Assuming you know nothing of the work of the nineteenth century Argentine writer Esteban Echeverria, you can approach this book, one of the Friday Project’s Library of Lost Books, in two ways. The first is to cut to the chase and read the beating and rather bloody heart of it, the long short story, entitled The Slaughteryard, a vivid, in many ways chilling, account of a cattle butchering and its disturbing aftermath in one of the four slaughter yards of Buenos Aires during the first decades of the nineteenth century. It’s a powerful, and memorable, tale, packed with information and colour, observation and, above all, political indictment. Translated with enormous vigour by erstwhile Borges collaborator and translator, Norman Thomas Di Giovanni, and Susan Ashe, it provides an insight into a world that’s both recognisably modern and tantalisingly ‘other’, which is just what you’d expect from a classic ‘lost book’.

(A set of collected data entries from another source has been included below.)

DFT results

| compound | space group | case | functional | remark | result |
|---|---|---|---|---|---|
| Al in place of one Mo atom 2.4 Å below the Si-terminated hexagonal MoSi2(10-11) surface | - | - | RPBE on rescaled rev-vdW-DF2 geometries | the same calculation in rev-vdW-DF2 missed its lab check on pure metals | E_f(Al_Mo) with respect to solid Al and Mo 2.37 eV; energy change on moving the impurity to this site from an equivalent site 4.6 Å below the surface -0.50 eV |
| polar orthorhombic (Pca21) HfO2 with Mg on 3.12% of the cation sites and compensating vacancies on 1.56% of the O sites | - | (001) film at +2% biaxial strain, one quasi-random Hf31MgO63 cell | DFT (LDA) | not checked against measurements | mean static dielectric constant at fixed strain 22.8; εzz^S (static, z along the film normal) 22.7; ε∞ (mean) 5.07; clamped static relative permittivity along a (long axis) 20.1; constant-strain static dielectric constant, b-axis component 25.7; static dielectric constant along the polar c axis at fixed strain 22.7 |
| gas-phase reaction Si(NMe2)3(NEt2) → Si(NHEt)(NMe2)3 + C2H4 | - | - | PBE0-D3(BJ) | not checked against measurements | enthalpy of activation at 298 K (one step) 279.4 kJ mol⁻¹; single-step entropy of activation, ΔS‡, at 298 K and 1 bar -10 J/(mol K) |
| V_O near the a-HfO2/a-In3GaZn2O8 interface | - | 1.2 Å into the amorphous HfO2 from interface 2, total charge +1, reaction: H in the O vacancy → the vacancy + H on a nearby anion | r2SCAN + harmonic transition-state theory | one path at one site in one model; only H's modes are counted; no tunnelling; not checked against measurements | forward kinetic isotope effect, kH/kD, at 125 °C 1.9; forward kinetic isotope effect, kH/kD, at 400 °C 1.6 |
| hydroxylated β-Ga2O3(010), with 5.8 terminal OH and 5.8 bridging OH per nm² | - | reaction O-H* + Sn(tBu)(NMe2)3 → O-Sn(tBu)(NMe2)2* + HNMe2 (first ligand exchange), 1.37 nm² cell | RPBE//r2SCAN+rVV10 | not checked against measurements; other bonds change too | reaction energy with both reactants and products at infinite separation -0.08 eV; energy change from separated reactants to products still adsorbed on the surface 0.90 eV |
| amorphous In-Ga-Zn-O (In:Ga:Zn = 2:1:1) | - | O atom (bonded to 2 In and 1 Ga; to 2 In, 1 Ga and 1 Zn without the defect; 2.41 Å from the defect) at an O vacancy (charge +2; the missing O was bonded to 1 In, 2 Ga and 1 Zn; nearest metals Ga at 2.1 Å, Ga at 2.2 Å, In at 2.7 Å, Ga at 3.0 Å and Zn at 3.1 Å) | HSE06 on r2SCAN geometries | such values missed their lab check; a learned potential made the glass; includes a lasting rearrangement of the glass | C_Q(¹⁷O) 5.50 MHz |
| intermediate in the aqueous cleavage of the Si-C bond of SiF-CH2 at a corner of the cage Si4(CH2)6, whose other corners bear H (a cluster model of SiC) by F⁻ | - | 3 further explicit waters, etchant at 1 mol/L, associative path; at this point: adduct | ωB97M-V/SMD//B3LYP-D4 | - | Si–C(leaving group) Wiberg bond index 0.78; IAO charge on the central Si atom 1.61 e; IAO charge on the leaving C -1.09 e |
| gas-phase ion-pair formation e⁻ + SiF3(hfac) → SiF3⁺ + hfac⁻ + e⁻ | - | hfac: hexafluoroacetylacetonato | PBE0-D3(BJ)//ωB97X-D3(BJ) | not checked against measurements | thermodynamic threshold energy at 0 K 9.70 eV |
| the reaction MoCl5* + AlH3* → AlH3Cl* + MoCl4* on Mo(110) | - | - | r2SCAN+rVV10//rev-vdW-DF2 | this method puts whole depositions too far uphill; a bond is so stretched that an adsorbate may be little more than its pieces | reaction energy relative to isolated adsorbed species, without coadsorbate interactions -0.83 eV |
| bare Ru(0001) surface versus a methylated amorphous SiO2 surface used to model SiOCH, with 2.8 Si-CH3 and 1.4 OH per nm² | - | initial uptake of (1-ethyl-1,4-cyclohexadiene)(ethylbenzene)ruthenium after the inhibitor butylphosphonic acid (100 Pa; a layer with a one-molecule gap in each cell wherever it stays, which leaves SiOCH with none), precursor at 10 Pa | transition-state theory on optB88-vdW//r2SCAN+rVV10 (no better than guessing on published processes) | r2SCAN+rVV10 missed its lab check on sticking probabilities; first steps on ideal surfaces, not a film's selectivity; one patch of a glass that a learned potential made; the limits are for a further step that takes 1 s or no time; the slab may have a lower form; this approach missed its lab check on selectivity; uptake on Ru(0001) may be too low; uptake on SiOCH may be too low | lower limit of log_10[R_uptake(Ru(0001))/R_uptake(SiOCH)] at 150 °C -38.4; lower limit of log_10[R_uptake(Ru(0001))/R_uptake(SiOCH)] at 250 °C -30.7; upper estimate of log10 of the uptake rate on Ru(0001) relative to SiOCH at 150 °C -36.5; upper estimate of log10 of the uptake rate on Ru(0001) relative to SiOCH at 250 °C -26.5 |
| water-induced Si–Si bond scission in the Si(SiH3)2F-SiH3 cluster model of silicon in aqueous solution | - | 3 further explicit waters, in pure water, associative path | ωB97M-V/SMD//B3LYP-D4 | this method missed its lab check; in ωB97M-V/SMD it lies below a neighboring minimum, so is no barrier from that side | relative Gibbs free energy of TS1 (Si-O bond forming and 2 H transfers, 25 °C, separated reactants set to zero) 71.7 kJ mol⁻¹ |
| fluorite calcium fluoride | - | Ca-site Hf | DD-RSH-CAM | - | FWHM at room temperature of the luminescence from hole capture by a centre of charge +1 0.81 eV |
| CO2 adsorbed on bare NiSi(010), in the setting Pnma, whose b is the shortest axis | - | coverage 0.89 per nm², intact | vdW-DF2 | not checked against measurements; the thin slab distorts; the surface is metastable, as it has a lower form | binding energy to the surface (negative if bound) -0.72 eV |
| hydrogen interstitial in low-density a-InGaZnO4 with a density of 5.24 g cm⁻³ | - | mean over samples, Fermi level at the conduction band minimum, against ½H2 | HISS | a learned potential made the glass; not checked against measurements | formation energy E^f[X^q] of the lowest-energy site, q = +1 -0.67 eV; energy of formation at the most favourable site (charge -1, only the hydride included at -1) 0.01 eV |
| gaseous IrOF3 | - | name: trifluorooxoiridium | binary-encounter-Bethe (BEB) theory on Hartree-Fock orbitals with an ωB97M-V threshold | not checked against measurements; Hartree-Fock's electronic state may differ from DFT's | electron-impact total ionization cross section (TICS) at 12 eV 0.00380 Å²; electron-impact total ionization cross section (TICS) at 15 eV 0.182 Å²; electron-impact total ionization cross section (TICS) at 20 eV 0.902 Å²; electron-impact total ionization cross section (TICS) at 30 eV 3.36 Å²; electron-impact total ionization cross section (TICS) at 50 eV 6.11 Å²; electron-impact total ionization cross section (TICS) at 70 eV 7.31 Å² |
| monoclinic (P21/c) HfO2 with Ce on 6.25% of the cation sites | - | clamped to the polar phase's (111) plane at 0% biaxial strain, in its own lowest orientation, one quasi-random Hf30Ce2O64 cell | r2SCAN+rVV10 | the monoclinic phase is strongly distorted | average Bader charge per Ce atom 2.42 e; average Bader charge per Hf atom 2.73 e; average Bader charge per O atom -1.36 e |
| amorphous Ga-Zn-O with Ga:Zn = 5:1 | - | O atom (bonded to 2 Ga and 2 Zn; 3.20 Å from the defect) at an O vacancy holding two H (charge +2; as one H on metal and a hydroxyl; the missing O was bonded to 2 Ga and 2 Zn; nearest metals Ga at 1.8 Å, Zn at 2.2 Å, Ga at 2.3 Å, Zn at 2.5 Å and Ga at 3.2 Å) | LAK on r2SCAN geometries | such values missed their lab check; a learned potential made the glass | C_Q(¹⁷O) -2.65 MHz |
| anion dissociation (TeOF4⁻ → TeF4⁻ + O, gas phase) | - | - | ωB97M-V//ωB97X-D3(BJ) | not checked against measurements; unsure, as CCSD(T) disagrees | 0 K dissociation energy 3.37 eV |
| the gas-phase reaction InMe2(NHiPr) → InMe2(NH2) + propene | - | - | CCSD(T)//PBE0-D3(BJ) | not checked against measurements | reaction enthalpy change, ΔH_rxn (298 K) 64.1 kJ mol⁻¹ |
| adsorbate-free (111) surface of CoSi2 with Si/Co/Si as its top three atomic layers | - | N atom (in C2CoNO3; bonded to O and Co) of reacted Co(CO)3(NO) (split into C2CoNO3 (on Co and Si) and CO (on Co)), coverage 0.91 per nm² | r2SCAN+rVV10 | other products may be lower | d(N–O) 1.15 Å; d(N–Co) 1.65 Å; Δz above the uppermost heavy atom of the adsorbate-free surface 2.5 Å |
| clean W(110) | - | trimethylaluminium adsorbed on a full inhibitor layer of aniline (bound by aniline → C6H6N* + ½ H2; 2.0 per nm²), 1.48 nm² cell, gas at 10 Pa | transition-state theory on r2SCAN+rVV10 | not checked against measurements; with estimated vibrations | log10 of the equilibrium fractional coverage by the intact molecule at 250 °C, ignoring reactions -0.5 |
| nickel monoaluminide | Pm-3m | slip by 1/2[11-1] on the (112) plane | DFT-r2SCAN | not checked against measurements | γus (normal relaxation only) 985 mJ/m²; position of the unstable stacking fault as a fraction of the slip vector (normal relaxation only) 0.53; maximum restoring stress, relaxation along the plane normal only 11.85 GPa; γ-surface energy at the full slip vector, atoms relaxed only perpendicular to the slip plane 972 mJ/m² |
| hydroxylated wurtzite ZnO(0001) (5.6 bridging OH/nm²) | - | C atom (in C2F3O2; bonded to 3 F and C) of the adsorbed product of the step OH* + CF3COOH → O2CCF3* + H2O, coverage 0.92 per nm² | r2SCAN ΔSCF on r2SCAN+rVV10 geometries | not checked against measurements; the slab has an unscreened polarization field; the product may have lower forms | C 1s BE shift due to initial-state effects (ref. C bound to 3 F and C in CF3COOH vapour) -1.70 eV |
| TaCl5 adsorbed on non-crystalline SiO2 after drying, with strained, exposed Si atoms and 1.4 free OH per square nanometre | - | coverage 0.69 per nm², intact | r2SCAN+rVV10 | one small patch, and a learned potential made the glass; the surface is metastable, as it has a lower form; at best metastable, as a reacted form is lower in r2SCAN+rVV10; a bond of the surface opens | shortest adsorbate–surface Ta–O distance 1.98 Å; shortest H-bond distance r(H···Cl), surface O-H donor 2.11 Å; largest adsorption-induced change in Ta-Cl bond length 0.135 Å |
| wurtzite AlN co-doped with Ga (8.33% of cation sites) and Gd (8.33% of cation sites) | - | stress-free, one quasi-random Al40Ga4Gd4N48 cell | r2SCAN+rVV10 | this method missed its lab check | electronic dielectric constant in the basal plane 4.65; ε∞ parallel to c 4.77 |
| gaseous SO2Cl2 | - | name: sulfuryl chloride | ωB97M-V without VV10//ωB97X-D3(BJ) | not checked against measurements | static electronic polarizability (αxx + αyy + αzz)/3 8.42 Å3 |
| RhCl(CO)2* → Rh(CO)2* + Cl* on Rh(111) precovered with 6.0 Cl/nm² | - | 1.01 nm² cell | rev-vdW-DF2 | this method missed its lab check on clean surfaces' barriers; any barrier to entering the layer is left out; no saddle, and the path may rise further | top of the proposed energy profile, with the gas-phase reactant as the zero of energy -0.16 eV |
| amorphous SiCN:H dielectric whose H atomic fraction is 21% (represented by Si46N32C26H28) | - | one He atom, at one cell's lowest site, centred 2.23 Å from the nearest atom of the undisturbed glass, closest contact He to H 2.23 Å | r2SCAN on r2SCAN+rVV10 geometries | not checked against measurements; the glass is a bond-switching model | insertion energy (from the gas phase, negative when bound) 0.01 eV |
| tetragonal rutile tin dioxide | - | Sn-site vanadium, charge +1, no free-carrier scattering, 1e20 defects/cm³, averaged over directions | r2SCAN + T-matrix and Boltzmann transport | this method missed its lab check on dopants that give free carriers; the defect's scattering is probably a little low; the change in the bonds probably reaches beyond the atoms calculated | κph at room temperature for a 20 nm phonon-boundary scattering length 10.3 W/mK; κph at room temperature for a 100 nm phonon-boundary scattering length 18.6 W/mK; κph at room temperature for a 1000 nm phonon-boundary scattering length 28.5 W/mK |
| one Li atom on a free-standing octahedral (1T) PtSe2 monolayer missing one Se atom from the upper face and a nearest Se atom from the lower face | - | where it lands, in a periodic sheet of 46 atoms | HSE06+rVV10 on r2SCAN+rVV10 geometries | - | top filled electronic level, measured from the vacuum level on the side where the atom sits -5.32 eV; lowest unoccupied level relative to vacuum on the atom side -4.31 eV |
| sapphire (alumina) | - | Al-site Be, charge -1, Be relaxed off the site, no free-carrier scattering, 1e20 defects/cm³ | HSE06 (partly with r2SCAN force constants) + T-matrix and Boltzmann transport | the same calculation in r2SCAN missed its lab check on dopants that give free carriers | mode-averaged phonon scattering rate at 2 THz due solely to defect-induced mass disorder 0.031 ns⁻¹; mode-averaged phonon scattering rate at 3 THz due solely to defect-induced mass disorder 0.16 ns⁻¹; mode-averaged phonon scattering rate at 4 THz due solely to defect-induced mass disorder 0.51 ns⁻¹; mode-averaged phonon scattering rate at 6 THz due solely to defect-induced mass disorder 2.9 ns⁻¹; mode-averaged phonon scattering rate at 8 THz due solely to defect-induced mass disorder 13 ns⁻¹; mode-averaged phonon scattering rate at 12 THz due solely to defect-induced mass disorder 21 ns⁻¹ |
| CsCl-type ScAl(110) with a flat, clean surface | - | primitive surface cell | r2SCAN + Boltzmann transport | this method missed its lab check on pure metals; the bare face reconstructs in a wider cell | diffusivity of surface scattering, 1 - p (0 if perfectly specular) 0.030; surface-scattering contribution to the resistivity–thickness product per surface, thick-film limit, averaged over current directions 1.13 μΩ cm nm; Δρ·d per surface, thick-film limit, I ∥ [001] 0.14 μΩ cm nm; Δρ·d per surface, thick-film limit, I ∥ [1-10] 2.11 μΩ cm nm; drift-momentum loss fraction 1 − p on electron scattering, as calculated before relaxation (specular = 0) 0.030; resistivity size-effect coefficient per surface, Δρ × t, thick-film limit, diffuse limit (p = 0) 37.71 μΩ cm nm |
{"compound": "PbTiO3", "space_group": "#74", "method": "DFT (r2SCAN)", "cell volume per atom [A^3/atom]": 13.2, "expt.": "PbTiO3 (P4mm): volume 12.62 Å³/atom (298 K, diffraction)"}
{"compound": "Hf2SSeTe2", "space_group": "Imm2", "method": "DFT (PBEsol)", "bulk modulus [GPa]": 40}
{"compound": "TiMoSSe3", "space_group": "#156", "method": "BEEF-vdW", "cell volume per atom [A^3/atom]": 22.4}
{"compound": "CuInSb", "space_group": "#69", "method": "DFT (PBEsol)", "lowest optical phonon frequency at Γ (imaginary shown as negative) [cm⁻¹]": 59.37}
{"compound": "Mo6PtRh", "space_group": "#200", "method": "PET-OMAD-S (machine-learned potential)", "lowest optical phonon frequency at Γ (imaginary shown as negative) [cm⁻¹]": 95.41}
{"compound": "TiAu4", "space_group": "I4/mmm", "method": "DFT (r2SCAN)", "remark": "doubtful: it relaxed to a cell whose proportions differ from the given one's by over 8%", "N(E) within ~0.2 eV of E_F [states/eV per atom]": 0.412, "G_H [GPa]": 23.51, "Hill-averaged Young's modulus [GPa]": 66.50, "stiffness matrix element C11 [GPa]": 131.7, "stiffness matrix element C12 [GPa]": 122.3, "stiffness matrix element C13 [GPa]": 135.3}
{"compound": "TiRhPt", "space_group": "P63/mmc", "method": "vdW-DF-cx", "heat of formation [eV atom⁻¹]": -0.81}
{"compound": "Rb4OSe", "space_group": "#123", "method": "SevenNet-0 (machine-learned potential)", "remark": "without LO-TO splitting", "highest Γ-point phonon frequency [cm⁻¹]": 150}
{"compound": "Zr2TiPd2In3", "space_group": "#38", "method": "DFT (r2SCAN)", "cell volume per atom [A^3/atom]": 19.7}
{"compound": "Al3As2Sb", "space_group": "#119", "system": "at p = 6 GPa", "method": "PET-OMAD-S (machine-learned potential)", "Tr(κ_L)/3 at 300 K [W/(m K)]": 21.32, "lattice thermal conductivity perpendicular to the c axis at 300 K [W/(m K)]": 24.08, "isotopically pure lattice thermal conductivity κ_pure at 300 K, averaged over x, y and z [W/(m K)]": 21.49}
{"compound": "Rh6CuNiAl4", "space_group": "I4/mmm", "system": "-0.75% biaxial strain in the (100) plane", "method": "DFT (PBEsol)", "magnetic moment per atom [μB/atom]": 0.14}
{"compound": "GaAlS3", "space_group": "#9", "system": "+1.5% axial strain in the [001] direction", "method": "EV93", "calculated minimum direct band gap [eV]": 2.747}
{"compound": "LiGaSSe", "space_group": "#24", "system": "(010) in-plane biaxial strain of -3%", "method": "DFT (r2SCAN)", "cell volume per atom [A^3/atom]": 20.9}
{"compound": "ScAlN2", "space_group": "#115", "system": "(110) in-plane biaxial strain of -1%", "method": "DD-RSH-CAM", "calculated minimum direct band gap [eV]": 4.799}
{"compound": "ZrV2N", "space_group": "P4/nmm", "system": "on the lattice of ZrTa2N", "method": "hybrid DFT (HSE06)", "N(E) within ~0.2 eV of E_F [states/eV per atom]": 0.690}
{"compound": "RuCuAl2", "space_group": "Fm-3m", "method": "HSE12s", "N(E) within ~0.2 eV of E_F [states/eV per atom]": 0.301, "mean carrier speed at the Fermi energy [10⁵ m/s]": 9.349}
{"compound": "LaAu2Cu2", "space_group": "I4/mmm", "method": "PBEsol+SOC", "N(E) within ~0.2 eV of E_F [states/eV per atom]": 0.441}
{"compound": "BaCaGe4O10", "space_group": "#1", "method": "DFT (PBEsol)", "G_H [GPa]": 54.47, "Hill-averaged Young's modulus [GPa]": 141.1, "Γ-point frequency of the computational cell's topmost phonon branch [cm⁻¹]": 814.8, "Poisson's ratio (Voigt–Reuss–Hill average)": 0.296, "longitudinal wave velocity of the polycrystalline aggregate [km s⁻¹]": 5.892, "aggregate shear-wave velocity V_S [km s⁻¹]": 3.173}
{"compound": "CsNaCaH4", "space_group": "I4mm", "method": "DFT (PBEsol)", "lowest optical phonon frequency at Γ (imaginary shown as negative) [cm⁻¹]": -214.6, "average ε_∞": 3.438, "directionally averaged long-wavelength refractive index": 1.854, "birefringence n_∥ − n_⊥ relative to the optic axis": -0.010}
{"compound": "ScPt6Cu", "space_group": "#123", "method": "PET-OMat-S (machine-learned potential)", "heat of formation [eV atom⁻¹]": -0.57}
{"compound": "Mg2Au3Zn3", "space_group": "#38", "method": "DFT (PBEsol)", "remark": "without LO-TO splitting", "highest Γ-point phonon frequency [cm⁻¹]": 300}
{"compound": "LaTaSi3", "space_group": "#194", "method": "DFT (r2SCAN)", "heat of formation [eV atom⁻¹]": -0.64}
{"compound": "Ti5WGa2", "space_group": "I4/mmm", "method": "hybrid DFT (HSE06)", "lowest optical phonon frequency at Γ (imaginary shown as negative) [cm⁻¹]": 100.7}
{"compound": "NaGeP", "space_group": "R3m", "method": "r2SCAN+rVV10", "cell volume per atom [A^3/atom]": 21.3}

Ga₂Te₂S (#9), at T = 300 K by r2SCAN+rVV10 → phonon frequency below which 50% of the heat is carried 26 cm^-1, phonon frequency below which 90% of the heat is carried 74 cm^-1
PrEr₃S₆ (#11), at T = 600 K by r²SCAN → phonon frequency below which 50% of the heat is carried 44 cm^-1, phonon frequency below which 90% of the heat is carried 104 cm^-1
FeIn2AlO6 (R3), at 600 K by r2SCAN+U → phonon frequency below which 50% of the heat is carried 69 cm^-1, phonon frequency below which 90% of the heat is carried 135 cm^-1
trirutile-type Li₂GeF₆, at T = 300 K by r²SCAN → phonon frequency below which 50% of the heat is carried 77 cm^-1, phonon frequency below which 90% of the heat is carried 225 cm^-1
SrMg₂Sb₂ (#164), at T = 600 K by r2SCAN+rVV10 → phonon frequency below which 50% of the heat is carried 60 cm^-1, phonon frequency below which 90% of the heat is carried 95 cm^-1
CdIn₂GeAs₄ (#121), at T = 300 K by r2SCAN+rVV10 → phonon frequency below which 50% of the heat is carried 31 cm^-1, phonon frequency below which 90% of the heat is carried 77 cm^-1
PrCd₃P₃ (#194), at T = 300 K by r²SCAN → phonon frequency below which 50% of the heat is carried 50 cm^-1, phonon frequency below which 90% of the heat is carried 113 cm^-1
In₂SnS (#122), at T = 300 K by r2SCAN+rVV10 → phonon frequency below which 50% of the heat is carried 27 cm^-1, phonon frequency below which 90% of the heat is carried 84 cm^-1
Computed values

formula; symmetry; method; remark; electronic thermal conductivity by Wiedemann Franz at 300 K [W/(m K)]; bulk over shear modulus; longitudinal sound speed [km/s]; transverse sound speed [km/s]; mean sound speed [km/s]; Debye temperature [K]; minimum lattice thermal conductivity [W/(m K)]; expt.
Mo₅B₂P; I4/mcm, tetragonal; r²SCAN; metallic, and in good metals electrons carry most of the heat; 15; 2.22; 7.21; 3.83; 4.28; 551; 1.5; Debye temperature 501 K (tetragonal Cr5B3 type, ceramic, calorimetric, heat capacity)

Simulation summary

We ran WC on B2 MoW (remark: doubtful: it includes the strain energy of another functional's geometry) and found that its ΔE_mix vs. Im-3m Mo and Im-3m W is -10.01 meV per atom. When Mo3W (Fm-3m) is calculated with WC (remark: doubtful: it includes the strain energy of another functional's geometry), the ΔE_mix vs. Im-3m Mo and Im-3m W is -4.292 meV per atom. When MoW3 (Fm-3m) is calculated with SevenNet-0 (machine-learned potential), the ΔE_mix vs. Im-3m Mo and Im-3m W is -25.15 meV per atom.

DFT results

| Formula | Symmetry | Functional | Result |
|---|---|---|---|
| LaIrGa | Pnma, #62 | r²SCAN | reflectance (450 nm) 49 %; reflectance (550 nm) 54 %; reflectance (633 nm) 51 %; reflectance (650 nm) 51 % |
| C14H10Br2Cu2N4 | P21/c | r²SCAN+rVV10 shifted to the HSE06 gap | refractive index at long wavelengths 2.17; electronic permittivity 4.70; refractive index at 589 nm 2.91; birefringence at long wavelengths 0.606; birefringence at 589 nm 1.423; onset of direct absorption at 1 per μm 1.90 eV |
| Lu3As2Se | P-3m1 | r²SCAN | volume 22.7 Å³/atom |
| Y5NbRu6 | Immm | r²SCAN | mean Bader charge (Y) 1.51 e; mean Bader charge (Nb) 1.11 e; mean Bader charge (Ru) -1.44 e |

According to r2SCAN+D3(BJ), a neutral Br vacancy (5-fold site) in KSnFBr2 (space group P21/m) (30-atom cell) has a net μ_spin per cell of 1 μ_B and a max. atomic spin moment ms of 0.085 μ_B.
At the HSEsol level, a cobalt atom occupying an iridium lattice site (CoIr) (site 2 of 4) in monoclinic barium iridate (space group C2/m) (1-in-6 replacement) shows a net μ_spin per cell of 4 μ_B and a max. atomic spin moment ms of 0.824 μ_B.
At the Hartree-Fock level, a vanadium atom occupying a gallium lattice site in digallium pentatelluride (space group I4/m) (1-in-8 replacement) shows a net μ_spin per cell of 2 μ_B and a max. atomic spin moment ms of 2.115 μ_B.
According to r2SCAN, a cobalt atom occupying an iron lattice site (CoFe) in potassium ferrite (space group I-42d) (1-in-8 replacement) has a net μ_spin per cell of 1 μ_B and a max. atomic spin moment ms of 3.659 μ_B.
According to r2SCAN, a fluorine atom occupying an oxygen lattice site (F_O) (site 2 of 4) in O4 V1 Zr1 (space group C2/m) (F doping level: 12.5%) has a net μ_spin per cell of 3 μ_B and a max. atomic spin moment ms of 1.602 μ_B.
According to r2SCAN, the neutral iodine self-interstitial (I_i) in As1 Ca2 I1 (space group R-3m) (28-atom supercell) has a net μ_spin per cell of 1 μ_B and a max. atomic spin moment ms of 0.488 μ_B.
According to LDA, an arsenic atom occupying a selenium lattice site (AsSe) in Sb2 Se1 Te2 (space group Pnma) (1-in-8 replacement) (remark: doubtful) has a net μ_spin per cell of 0.484 μ_B and a max. atomic spin moment ms of 0.099 μ_B.
At the PBEsol level, a neutral missing titanium atom (VTi) (site 2 of 2) in Mg1 O5 Ti1 Zr1 (space group Cm) (48-atom supercell) shows a net μ_spin per cell of 2 μ_B and a max. atomic spin moment ms of 0.580 μ_B.
At the r2SCAN level, a neutral missing aluminum atom (VAl) (site 4 of 6) in ordered AlAs0.375Sb0.625 (space group Pm) (64-atom supercell) (remark: doubtful: the moment doesn't fit the electron count, so bands are partly filled on this k-mesh) shows a net μ_spin per cell of 1.252 μ_B and a max. atomic spin moment ms of 0.213 μ_B.
At the PBEsol level, N substituting for O in AuO (space group P21/c) (1 in 16) (remark: doubtful: the moment doesn't fit the electron count, so bands are partly filled on this k-mesh) shows a net μ_spin per cell of 0.889 μ_B and a max. atomic spin moment ms of 0.468 μ_B.
At the AK13 level, a nitrogen atom occupying an oxygen lattice site (NO) (next to 3 Mg and 3 Zn) in ordered Mg0.25Zn0.75O (space group P21/m) (1-in-16 replacement) shows a net μ_spin per cell of 1.002 μ_B and a max. atomic spin moment ms of 0.412 μ_B.
At the PBEsol level, Ge substituting for As in monazite-type LaAsO4 (space group P21/c) (1 in 4) shows a net μ_spin per cell of 1 μ_B and a max. atomic spin moment ms of 0.318 μ_B.
According to r2SCAN, F substituting for O (4-fold site) in Mn2Sb2O7 (space group Fd-3m) (1 in 28) (remark: not the ground state; doubtful: the moment doesn't fit the electron count, so bands are partly filled on this k-mesh) has a net μ_spin per cell of 40.06 μ_B and a max. atomic spin moment ms of 4.446 μ_B.
According to MS-B86bl, a calcium atom occupying an iron lattice site (CaFe) (next to 4 Fe and 4 Ga) in D03 Fe3Ga (space group Fm-3m) (1-in-24 replacement) (remark: doubtful) has a net μ_spin per cell of 52.62 μ_B.
According to PBEsol, a strontium atom occupying a scandium lattice site (SrSc) (site 1 of 3) in Al4 Ga1 N8 Sc3 (space group Cm) (1-in-6 replacement) has a net μ_spin per cell of 1 μ_B and a max. atomic spin moment ms of 0.388 μ_B.
At the optB86b-vdW level, a neutral missing mercury atom (VHg) (site 2 of 2) in Cd1 Hg1 Mg1 S3 (space group Cm) (24-atom supercell) (remark: doubtful: the moment doesn't fit the electron count, so bands are partly filled on this k-mesh) shows a net μ_spin per cell of 1.447 μ_B and a max. atomic spin moment ms of 0.264 μ_B.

If you stop at the story, you’ll already have had value for money. If you decide to read the rest of the book as well, you’ll come away not only wiser, but also irresistibly entertained. It’s packed with gems: historical details about slaughtering methods, the use of the lasso, and, more worryingly, the mazorca (you’ll have to read the glossary to find out why this should be worrying, but Edward II might provide a hint), the practice known as the slippery dance, the other, less musical meaning of the violin y violon; and, underlying all this, the tragic oppression of one faction by another, in a Swiftian parody of political schism and reversal that, as these things tend to do, resulted in the deaths and torture of thousands. On top of this, you’ll have contemporary accounts of butchery in Buenos Aires by the famous, such as Darwin, and other less well-known travellers, such as a certain Major Alexander Gillespie, according to whom “negroes [...] have generally a predilection for food very salt, and even tainted”.

The book as a whole, in other words, not only introduces and contextualises one of South America's greatest stories, but delights on its own terms. I recommend it.